Frozen in Embarrassment
Sometimes at parties “Get to Know You” games are played. I generally do not like these games. The one I despise is when they go around a circle and have you tell your most embarrassing experience. Really??? If I am going to tell you one thing about myself, why would it be something embarrassing?
I know embarrassing things can sometimes be funny in hindsight. I suppose that is what game coordinators are going for. There was once something embarrassing and funny that happened to me, and I told myself I needed to remember that so I had a story to tell. I have racked my brain for years to remember what it was. I don’t have a clue. Embarrassing stuff happens all the time – mostly because I’m and idiot. Case in point – this blog.
I am so embarrassed that I haven’t posted in so long that I am frozen – not in fear – but in embarrassment. Today I finally told myself to get over it already! So here I am.

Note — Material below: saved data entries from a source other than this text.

First-principles data

Crystal & Space group & System & Method & Remark & Result & measured \\
\hline
(10-10) hexagonal Sc-Co-Ga-Sn compound Sc3CoGa3Sn2 surface & P-62m & 18.0 Å thick film & MACE-MPA-0 (machine-learned potential) & - & surface energy per unit area 0.87 J/m2 & - \\
vanadium tantalum carbide (VTaC2) & - & (100)-oriented film, ≈13 Å thick, V → W substitution at the outermost V sites & DFT-HSE06 & - & electronic DOS in a window of about ±0.2 eV centered on the Fermi energy 0.348 states/eV per atom & - \\
Zn3Ta2O8 & C2/c & S substituting for O (site 4 of 4), 1 in 16 & r2SCAN+D3(BJ)-ATM & - & substitution energy 2.81 eV & - \\
(010) monoclinic Rb2HOCl surface & P21/m & 8.8 Å thick film & SevenNet-l3i5 (machine-learned potential) & - & surface energy per unit area 0.19 J/m2 & - \\
monoclinic CrTe2I & C2/m & neutral I_{Te} defect (next to 1 Cr and 2 Te), 24 atoms/cell & r2SCAN+D3(BJ) & - & mean radial displacement of the defect's first coordination shell (positive outward) 0.129 Å; maximum host-atom displacement Δr_max 0.438 Å & - \\
cubic Ru-Sn compound Ru3Sn7 & Im-3m & Sb_{Sn} defect (4-fold site), 1 in every 28 substituted & OFR2 & doubtful: it includes the strain energy of another functional's geometry & substitution energy -0.19 eV & - \\
monoclinic Zn6S2SeTe3 & Cm & neutral Se_{Te} defect (site 2 of 3), 36-atom supercell, elemental reference states & DFT-PBEsol & - & E_form -0.58 eV & - \\
rhombohedral yttrium scandium aluminum nitride (YScAl2N4) & R3m & - & vdW-DF3-opt1 & - & computed VBM–CBM gap 0.32 eV & - \\
orthorhombic cesium rubidium palladium selenide (CsRbPdSe2) & Imm2 & (100)-oriented surface, 15.3 Å thick film & TASK & - & CBM depth below vacuum 1.89 eV & - \\
Cu2ZnSiS3Se & Cm & - & DFT-r2SCAN & - & average volume per atom 18.6 Å^3/atom & - \\
VPt3 & Pm-3m & Mg substituting for Pt, 8.33% Mg & DFT-PBEsol & - & lattice constant a 3.877 Å; avg. dopant–NN distance (12 neighbors) 2.755 Å; atomic volume change ΔΩ/Ω0 0.610 % & - \\
monoclinic Zr8NO3 & C2/m & neutral V_{O} defect (site 1 of 2), 36 atoms/cell & DFT (LDA) & - & electronic DOS in a window of about ±0.4 eV centered on the Fermi energy 0.595 states/eV per atom & - \\
211 MAX phase Ta2AlC & - & In_{Ta} defect, 1 in every 16 substituted & r2SCAN+SOC & - & electronic DOS in a window of about ±0.4 eV centered on the Fermi energy 0.282 states/eV per atom & - \\
triclinic Sc-Hf-Ir-Pd compound Sc14Hf14Ir19Pd2 & P1 & far configuration & DFT-HSE06 & doubtful: it includes the strain energy of another functional's geometry & E(pair) − E(isolated defects) 0.007 eV & - \\
tetragonal Zr-Zn-Ga compound Zr4ZnGa & I422 & neutral Zn_{i} defect, 24-atom supercell, elemental reference states & PET-OMat-S (machine-learned potential) & - & E_form 1.73 eV & - \\
monoclinic lead selenide (Pb6Se5) & C2/m & (010)-oriented surface, 12.6 Å thick film & DFT-HSE06 & - & computed VBM–CBM gap 0.49 eV & - \\
Ta3V7Ge6 & P-62m & neutral Ta-on-V antisite (5-fold site), 32-atom cell, from the pure elements & AM05 & doubtful: it includes the strain energy of another functional's geometry & E_form -0.20 eV & - \\
(100) tetragonal Ca-Ga-Al compound Ca6GaAl surface & I4/mmm & 7.9 Å thick film & HISS & doubtful: it includes the strain energy of another functional's geometry & surface energy per unit area 0.56 J/m2 & - \\
monoclinic Hf2TiSnS4Se4 & C2/m & - & rev-vdW-DF2 & - & E_f -1.16 eV/atom & - \\
orthorhombic hafnium aluminum silicide (Hf2AlSi2) & Immm & (100)-oriented surface, 3.8 Å thick film & DFT-r2SCAN & - & average nearest-neighbor distance 2.560 Å; slab thickness d between the centres of the outermost atoms 2.579 Å; shortest interatomic distance d_min 2.432 Å & - \\
Ag2CdSiS4 & I-42m & (100) surface, 11.0 Å film & DFT-HSE06 & - & computed Eg (direct) 2.111 eV & bulk Ag2CdSiS4 (Pmn21): band gap 2.56 eV (powder, diffuse reflectance) \\
orthorhombic PtSi & Pnma & (110) surface, 6.1 Å film & DFT-HSE06 & doubtful: it includes the strain energy of another functional's geometry & surface energy per unit area 1.62 J/m2 & - \\
CdZnPb2As4 & I-4 & - & PET-OMAD-S (machine-learned potential) & - & average volume per atom 27.8 Å^3/atom & - \\
tetragonal tantalum titanium vanadium carbide (Ta3TiVC5) & I4mm & (110)-oriented surface, 8.7 Å thick film & OFR2 & - & computed VBM–CBM gap 0.00 eV & - \\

I once heard a saying something to the effect of: Take the easy way out. Just do it! The point was that it is easier to just do something. The longer you wait, the harder it gets because you get so worked up about it. At first, there might be a real reason not to have done something, like not blogging because of being in charge of a quilt show and the kids being home for summer and mini vacations with the family. At some point it stops being a reason and turns into an excuse.
What do you do to break out of the “frozen” mode? Is there a secret pill?
P.S. The picture has nothing to do with this post. It is where I spent the 4th of July. I should tell you more about it another day.